Reputation: 87
I have extracted text for multiple file formats(pdf,html,doc) using below code(using tika)
File file1 = new File("c://sample.pdf);
InputStream input = new FileInputStream(file1);
BodyContentHandler handler = new BodyContentHandler(10*1024*1024);
JSONObject obj = new JSONObject();
obj.put("Content",handler.toString());
Now my requirement is to get the frequently occurring words from the extracted content, can u please suggest me how to do this.
Thanks
Upvotes: 1
Views: 956
Reputation: 33359
Here's a function to the most frequent word.
You need to pass the content to the function, and you get the frequently occurring word.
String getMostFrequentWord(String input) {
String[] words = input.split(" ");
// Create a dictionary using word as key, and frequency as value
Map<String, Integer> dictionary = new HashMap<String, Integer>();
for (String word : words) {
if (dictionary.containsKey(word)) {
int frequency = dictionary.get(word);
dictionary.put(word, frequency + 1);
} else {
dictionary.put(word, 1);
}
}
int max = 0;
String mostFrequentWord = "";
Set<Entry<String, Integer>> set = dictionary.entrySet();
for (Entry<String, Integer> entry : set) {
if (entry.getValue() > max) {
max = entry.getValue();
mostFrequentWord = entry.getKey();
}
}
return mostFrequentWord;
}
The algorithm is O(n) so the performance should be okay.
Upvotes: 4

**What the task requires**
According to the forum thread about finding frequently occurring words in extracted content, what is the time complexity of the suggested algorithm?

**Information given**
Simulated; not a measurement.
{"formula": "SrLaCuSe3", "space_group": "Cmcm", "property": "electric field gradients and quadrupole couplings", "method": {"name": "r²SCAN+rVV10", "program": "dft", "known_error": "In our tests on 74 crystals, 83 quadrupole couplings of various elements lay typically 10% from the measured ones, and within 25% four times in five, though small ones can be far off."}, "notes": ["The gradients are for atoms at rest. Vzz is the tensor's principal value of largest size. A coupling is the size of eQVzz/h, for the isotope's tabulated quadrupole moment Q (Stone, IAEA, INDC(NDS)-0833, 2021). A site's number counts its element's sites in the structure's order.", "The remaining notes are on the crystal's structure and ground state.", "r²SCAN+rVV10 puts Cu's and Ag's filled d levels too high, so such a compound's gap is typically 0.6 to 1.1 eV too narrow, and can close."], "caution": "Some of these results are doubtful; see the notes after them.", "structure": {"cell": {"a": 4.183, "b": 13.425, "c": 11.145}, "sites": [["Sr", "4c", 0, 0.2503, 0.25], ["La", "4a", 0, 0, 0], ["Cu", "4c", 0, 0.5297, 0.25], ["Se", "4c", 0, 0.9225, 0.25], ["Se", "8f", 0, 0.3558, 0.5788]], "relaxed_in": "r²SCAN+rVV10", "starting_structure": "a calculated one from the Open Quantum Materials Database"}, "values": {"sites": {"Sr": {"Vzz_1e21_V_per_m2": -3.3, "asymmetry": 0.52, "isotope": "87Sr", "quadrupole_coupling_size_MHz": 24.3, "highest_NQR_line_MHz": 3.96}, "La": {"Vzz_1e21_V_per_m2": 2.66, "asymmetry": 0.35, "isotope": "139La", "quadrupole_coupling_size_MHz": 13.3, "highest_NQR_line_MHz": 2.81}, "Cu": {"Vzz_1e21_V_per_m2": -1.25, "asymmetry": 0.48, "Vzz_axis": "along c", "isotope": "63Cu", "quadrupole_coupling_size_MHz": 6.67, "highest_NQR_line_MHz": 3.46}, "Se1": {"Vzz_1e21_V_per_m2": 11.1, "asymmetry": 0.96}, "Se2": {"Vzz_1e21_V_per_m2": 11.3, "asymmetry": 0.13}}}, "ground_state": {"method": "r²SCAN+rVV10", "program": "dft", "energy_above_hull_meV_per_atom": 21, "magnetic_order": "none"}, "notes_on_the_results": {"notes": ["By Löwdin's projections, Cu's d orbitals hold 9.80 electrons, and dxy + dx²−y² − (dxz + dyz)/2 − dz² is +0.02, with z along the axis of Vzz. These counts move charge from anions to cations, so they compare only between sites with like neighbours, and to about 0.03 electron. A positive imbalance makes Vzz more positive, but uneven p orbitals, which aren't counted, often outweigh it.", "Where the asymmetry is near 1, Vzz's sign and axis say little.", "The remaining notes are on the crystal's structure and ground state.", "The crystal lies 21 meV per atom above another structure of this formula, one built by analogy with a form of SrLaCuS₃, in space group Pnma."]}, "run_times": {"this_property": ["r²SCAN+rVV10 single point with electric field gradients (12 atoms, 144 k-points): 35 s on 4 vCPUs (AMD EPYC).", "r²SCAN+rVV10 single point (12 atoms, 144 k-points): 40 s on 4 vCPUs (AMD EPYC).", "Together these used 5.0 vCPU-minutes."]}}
==
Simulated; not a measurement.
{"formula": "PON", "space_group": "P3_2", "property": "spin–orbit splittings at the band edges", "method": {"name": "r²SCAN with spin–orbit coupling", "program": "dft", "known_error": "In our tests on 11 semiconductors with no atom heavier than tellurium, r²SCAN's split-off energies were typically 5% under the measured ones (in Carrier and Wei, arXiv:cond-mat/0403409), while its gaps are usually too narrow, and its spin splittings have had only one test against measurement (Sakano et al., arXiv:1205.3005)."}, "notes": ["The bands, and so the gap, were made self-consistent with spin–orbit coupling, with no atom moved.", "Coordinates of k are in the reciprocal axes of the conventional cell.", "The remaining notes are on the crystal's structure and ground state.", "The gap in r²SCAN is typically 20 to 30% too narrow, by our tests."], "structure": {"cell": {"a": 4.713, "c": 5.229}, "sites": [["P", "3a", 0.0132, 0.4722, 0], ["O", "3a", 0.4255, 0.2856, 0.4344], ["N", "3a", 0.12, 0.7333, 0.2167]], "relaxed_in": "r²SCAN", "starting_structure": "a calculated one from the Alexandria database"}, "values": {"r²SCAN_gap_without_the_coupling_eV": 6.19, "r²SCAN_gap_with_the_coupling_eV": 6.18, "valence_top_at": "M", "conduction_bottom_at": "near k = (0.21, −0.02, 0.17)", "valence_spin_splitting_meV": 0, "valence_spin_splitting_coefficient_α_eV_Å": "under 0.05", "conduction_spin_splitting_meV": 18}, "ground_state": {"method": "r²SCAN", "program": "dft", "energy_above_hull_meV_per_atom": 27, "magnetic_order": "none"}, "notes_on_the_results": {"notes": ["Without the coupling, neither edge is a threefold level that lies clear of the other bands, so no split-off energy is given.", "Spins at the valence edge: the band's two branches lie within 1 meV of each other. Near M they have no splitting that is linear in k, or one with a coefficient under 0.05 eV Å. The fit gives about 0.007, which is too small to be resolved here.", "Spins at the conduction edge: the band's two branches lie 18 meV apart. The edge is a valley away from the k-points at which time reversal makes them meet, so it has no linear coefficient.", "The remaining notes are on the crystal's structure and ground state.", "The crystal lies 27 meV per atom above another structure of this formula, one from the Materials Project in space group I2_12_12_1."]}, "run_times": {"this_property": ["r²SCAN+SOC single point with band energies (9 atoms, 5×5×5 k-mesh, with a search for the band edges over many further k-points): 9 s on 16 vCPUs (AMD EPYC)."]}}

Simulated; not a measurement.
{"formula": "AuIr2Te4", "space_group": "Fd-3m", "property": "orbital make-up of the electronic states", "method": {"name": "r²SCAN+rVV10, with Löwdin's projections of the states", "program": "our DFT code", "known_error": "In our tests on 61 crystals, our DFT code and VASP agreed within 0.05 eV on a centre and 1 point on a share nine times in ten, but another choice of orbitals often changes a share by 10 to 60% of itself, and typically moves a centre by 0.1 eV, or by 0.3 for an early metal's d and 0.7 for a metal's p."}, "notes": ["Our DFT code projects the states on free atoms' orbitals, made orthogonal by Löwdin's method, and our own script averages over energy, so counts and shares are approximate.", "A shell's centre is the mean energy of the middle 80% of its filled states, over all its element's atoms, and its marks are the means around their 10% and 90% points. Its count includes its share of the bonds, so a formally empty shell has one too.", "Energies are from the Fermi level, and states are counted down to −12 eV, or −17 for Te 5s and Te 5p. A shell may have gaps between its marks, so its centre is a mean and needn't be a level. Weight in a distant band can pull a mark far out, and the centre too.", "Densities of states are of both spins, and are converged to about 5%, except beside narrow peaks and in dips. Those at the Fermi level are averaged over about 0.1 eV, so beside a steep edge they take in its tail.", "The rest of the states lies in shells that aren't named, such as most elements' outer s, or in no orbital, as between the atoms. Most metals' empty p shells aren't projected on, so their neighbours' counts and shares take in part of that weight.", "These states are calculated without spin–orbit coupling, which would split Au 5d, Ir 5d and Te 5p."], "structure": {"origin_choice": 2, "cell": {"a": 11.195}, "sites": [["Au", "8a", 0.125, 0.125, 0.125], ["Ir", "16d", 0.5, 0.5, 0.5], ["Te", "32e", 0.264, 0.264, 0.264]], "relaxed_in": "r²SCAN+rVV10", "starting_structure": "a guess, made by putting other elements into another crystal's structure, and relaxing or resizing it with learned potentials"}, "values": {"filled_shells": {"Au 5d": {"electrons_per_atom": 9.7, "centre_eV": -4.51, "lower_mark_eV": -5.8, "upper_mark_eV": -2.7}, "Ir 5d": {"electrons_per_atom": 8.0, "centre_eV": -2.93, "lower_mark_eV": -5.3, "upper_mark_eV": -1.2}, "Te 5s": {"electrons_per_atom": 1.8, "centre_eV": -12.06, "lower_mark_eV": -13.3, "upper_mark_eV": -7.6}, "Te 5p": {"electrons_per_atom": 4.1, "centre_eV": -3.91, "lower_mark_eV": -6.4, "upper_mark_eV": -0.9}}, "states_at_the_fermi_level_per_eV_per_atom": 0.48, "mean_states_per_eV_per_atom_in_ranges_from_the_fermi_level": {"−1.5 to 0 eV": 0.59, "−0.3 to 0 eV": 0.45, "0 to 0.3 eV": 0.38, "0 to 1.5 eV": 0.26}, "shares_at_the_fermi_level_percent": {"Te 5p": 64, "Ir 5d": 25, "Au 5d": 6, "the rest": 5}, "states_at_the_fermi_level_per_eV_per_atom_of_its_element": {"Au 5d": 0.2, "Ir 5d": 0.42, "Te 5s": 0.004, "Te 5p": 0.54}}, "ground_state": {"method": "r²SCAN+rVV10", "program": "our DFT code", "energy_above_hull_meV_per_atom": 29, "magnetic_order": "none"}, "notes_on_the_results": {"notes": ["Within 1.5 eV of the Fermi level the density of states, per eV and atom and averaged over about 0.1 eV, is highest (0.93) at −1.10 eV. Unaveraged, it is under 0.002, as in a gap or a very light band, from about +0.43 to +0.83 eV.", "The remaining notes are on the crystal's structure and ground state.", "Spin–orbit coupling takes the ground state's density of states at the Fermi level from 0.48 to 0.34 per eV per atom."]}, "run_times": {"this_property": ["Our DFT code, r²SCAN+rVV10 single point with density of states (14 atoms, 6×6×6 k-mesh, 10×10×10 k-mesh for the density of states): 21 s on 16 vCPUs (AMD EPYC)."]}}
---
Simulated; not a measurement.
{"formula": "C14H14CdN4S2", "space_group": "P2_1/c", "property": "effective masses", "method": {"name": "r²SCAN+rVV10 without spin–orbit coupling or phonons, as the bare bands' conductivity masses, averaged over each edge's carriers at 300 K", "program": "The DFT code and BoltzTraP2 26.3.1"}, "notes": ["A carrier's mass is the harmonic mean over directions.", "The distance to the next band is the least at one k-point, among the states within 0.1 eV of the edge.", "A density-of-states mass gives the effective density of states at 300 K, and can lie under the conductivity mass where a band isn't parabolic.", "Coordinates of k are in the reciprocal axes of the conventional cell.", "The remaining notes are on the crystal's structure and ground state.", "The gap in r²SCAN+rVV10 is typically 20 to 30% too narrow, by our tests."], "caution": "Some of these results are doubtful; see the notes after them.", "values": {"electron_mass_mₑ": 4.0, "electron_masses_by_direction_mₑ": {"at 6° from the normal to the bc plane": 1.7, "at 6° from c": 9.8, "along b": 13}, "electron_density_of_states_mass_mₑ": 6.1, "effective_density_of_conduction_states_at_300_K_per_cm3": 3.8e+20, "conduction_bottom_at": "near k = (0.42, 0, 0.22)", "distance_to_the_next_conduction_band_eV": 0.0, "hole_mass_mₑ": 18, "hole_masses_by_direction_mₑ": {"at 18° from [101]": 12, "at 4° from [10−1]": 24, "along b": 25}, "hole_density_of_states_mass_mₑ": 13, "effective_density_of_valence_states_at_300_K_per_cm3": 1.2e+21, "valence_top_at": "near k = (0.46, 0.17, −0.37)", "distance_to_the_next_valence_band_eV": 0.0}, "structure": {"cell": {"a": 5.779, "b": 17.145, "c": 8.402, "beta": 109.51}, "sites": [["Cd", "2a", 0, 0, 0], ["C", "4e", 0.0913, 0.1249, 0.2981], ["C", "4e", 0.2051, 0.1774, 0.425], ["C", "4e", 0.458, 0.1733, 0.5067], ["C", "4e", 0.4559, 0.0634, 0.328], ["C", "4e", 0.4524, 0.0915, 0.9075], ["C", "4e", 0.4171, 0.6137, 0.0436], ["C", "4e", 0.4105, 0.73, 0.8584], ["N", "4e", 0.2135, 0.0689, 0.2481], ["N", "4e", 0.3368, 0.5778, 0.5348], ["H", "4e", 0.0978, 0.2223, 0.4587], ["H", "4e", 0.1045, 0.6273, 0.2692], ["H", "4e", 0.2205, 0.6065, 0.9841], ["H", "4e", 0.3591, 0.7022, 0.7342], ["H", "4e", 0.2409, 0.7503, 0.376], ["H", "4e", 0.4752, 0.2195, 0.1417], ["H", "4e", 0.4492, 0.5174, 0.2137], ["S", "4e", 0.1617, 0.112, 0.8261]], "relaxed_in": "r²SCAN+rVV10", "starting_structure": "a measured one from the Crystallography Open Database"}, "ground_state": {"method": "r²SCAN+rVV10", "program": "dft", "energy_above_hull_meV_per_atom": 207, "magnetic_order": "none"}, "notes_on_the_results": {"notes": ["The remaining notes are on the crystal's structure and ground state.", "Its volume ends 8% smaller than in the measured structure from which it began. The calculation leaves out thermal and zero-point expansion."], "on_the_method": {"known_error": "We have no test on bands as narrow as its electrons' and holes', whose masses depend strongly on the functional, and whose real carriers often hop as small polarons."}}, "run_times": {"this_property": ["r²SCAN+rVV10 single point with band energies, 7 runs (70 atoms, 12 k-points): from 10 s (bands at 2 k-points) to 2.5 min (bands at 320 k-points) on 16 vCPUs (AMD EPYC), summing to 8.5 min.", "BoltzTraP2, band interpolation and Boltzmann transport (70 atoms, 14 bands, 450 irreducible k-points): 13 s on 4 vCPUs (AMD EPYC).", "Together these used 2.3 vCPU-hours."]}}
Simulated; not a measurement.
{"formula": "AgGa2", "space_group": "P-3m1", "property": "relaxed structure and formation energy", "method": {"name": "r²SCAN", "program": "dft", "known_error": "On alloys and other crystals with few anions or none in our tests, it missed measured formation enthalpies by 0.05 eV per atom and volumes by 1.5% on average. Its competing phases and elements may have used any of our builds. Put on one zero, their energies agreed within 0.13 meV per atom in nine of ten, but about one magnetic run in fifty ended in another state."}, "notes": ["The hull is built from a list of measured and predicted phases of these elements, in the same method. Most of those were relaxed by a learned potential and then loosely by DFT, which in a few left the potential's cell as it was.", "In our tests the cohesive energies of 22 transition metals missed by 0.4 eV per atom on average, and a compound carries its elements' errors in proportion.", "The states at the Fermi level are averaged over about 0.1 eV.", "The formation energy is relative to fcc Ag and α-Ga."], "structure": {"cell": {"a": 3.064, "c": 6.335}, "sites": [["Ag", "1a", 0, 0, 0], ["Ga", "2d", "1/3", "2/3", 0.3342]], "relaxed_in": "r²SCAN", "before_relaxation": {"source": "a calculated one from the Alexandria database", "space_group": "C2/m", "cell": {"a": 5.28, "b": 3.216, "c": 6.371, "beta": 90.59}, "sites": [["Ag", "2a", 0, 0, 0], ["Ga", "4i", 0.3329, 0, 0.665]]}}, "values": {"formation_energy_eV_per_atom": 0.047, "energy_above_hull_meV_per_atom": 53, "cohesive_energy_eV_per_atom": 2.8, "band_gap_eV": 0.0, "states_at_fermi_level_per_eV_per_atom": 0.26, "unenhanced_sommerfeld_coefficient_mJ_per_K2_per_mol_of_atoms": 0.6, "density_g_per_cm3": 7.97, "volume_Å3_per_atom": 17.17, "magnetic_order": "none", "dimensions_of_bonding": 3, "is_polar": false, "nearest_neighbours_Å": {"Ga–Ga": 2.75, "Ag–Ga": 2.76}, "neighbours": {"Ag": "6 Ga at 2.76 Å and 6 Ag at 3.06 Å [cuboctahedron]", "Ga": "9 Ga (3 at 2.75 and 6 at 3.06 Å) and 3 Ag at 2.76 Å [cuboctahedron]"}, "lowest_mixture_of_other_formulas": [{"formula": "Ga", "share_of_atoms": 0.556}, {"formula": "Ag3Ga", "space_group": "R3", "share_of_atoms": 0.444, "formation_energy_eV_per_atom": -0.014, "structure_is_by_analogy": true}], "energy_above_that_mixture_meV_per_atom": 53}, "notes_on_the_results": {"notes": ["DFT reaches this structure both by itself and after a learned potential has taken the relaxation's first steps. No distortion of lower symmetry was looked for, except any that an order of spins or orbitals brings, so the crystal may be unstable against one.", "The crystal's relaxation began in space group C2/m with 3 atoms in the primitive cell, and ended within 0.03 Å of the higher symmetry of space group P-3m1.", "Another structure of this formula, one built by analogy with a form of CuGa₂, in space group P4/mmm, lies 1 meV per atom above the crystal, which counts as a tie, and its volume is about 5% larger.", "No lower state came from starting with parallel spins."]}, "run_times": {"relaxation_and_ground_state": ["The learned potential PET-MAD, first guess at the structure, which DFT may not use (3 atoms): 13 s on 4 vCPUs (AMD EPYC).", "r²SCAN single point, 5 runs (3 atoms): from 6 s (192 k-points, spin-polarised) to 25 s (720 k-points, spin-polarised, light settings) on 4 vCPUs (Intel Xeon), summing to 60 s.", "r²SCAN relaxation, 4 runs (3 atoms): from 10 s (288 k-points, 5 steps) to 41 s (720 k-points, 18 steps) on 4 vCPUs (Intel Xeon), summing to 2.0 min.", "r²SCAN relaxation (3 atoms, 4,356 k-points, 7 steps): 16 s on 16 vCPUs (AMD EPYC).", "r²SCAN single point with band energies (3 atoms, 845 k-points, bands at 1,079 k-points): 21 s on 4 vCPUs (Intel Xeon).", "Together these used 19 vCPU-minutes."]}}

**Answer for the task**
O(n)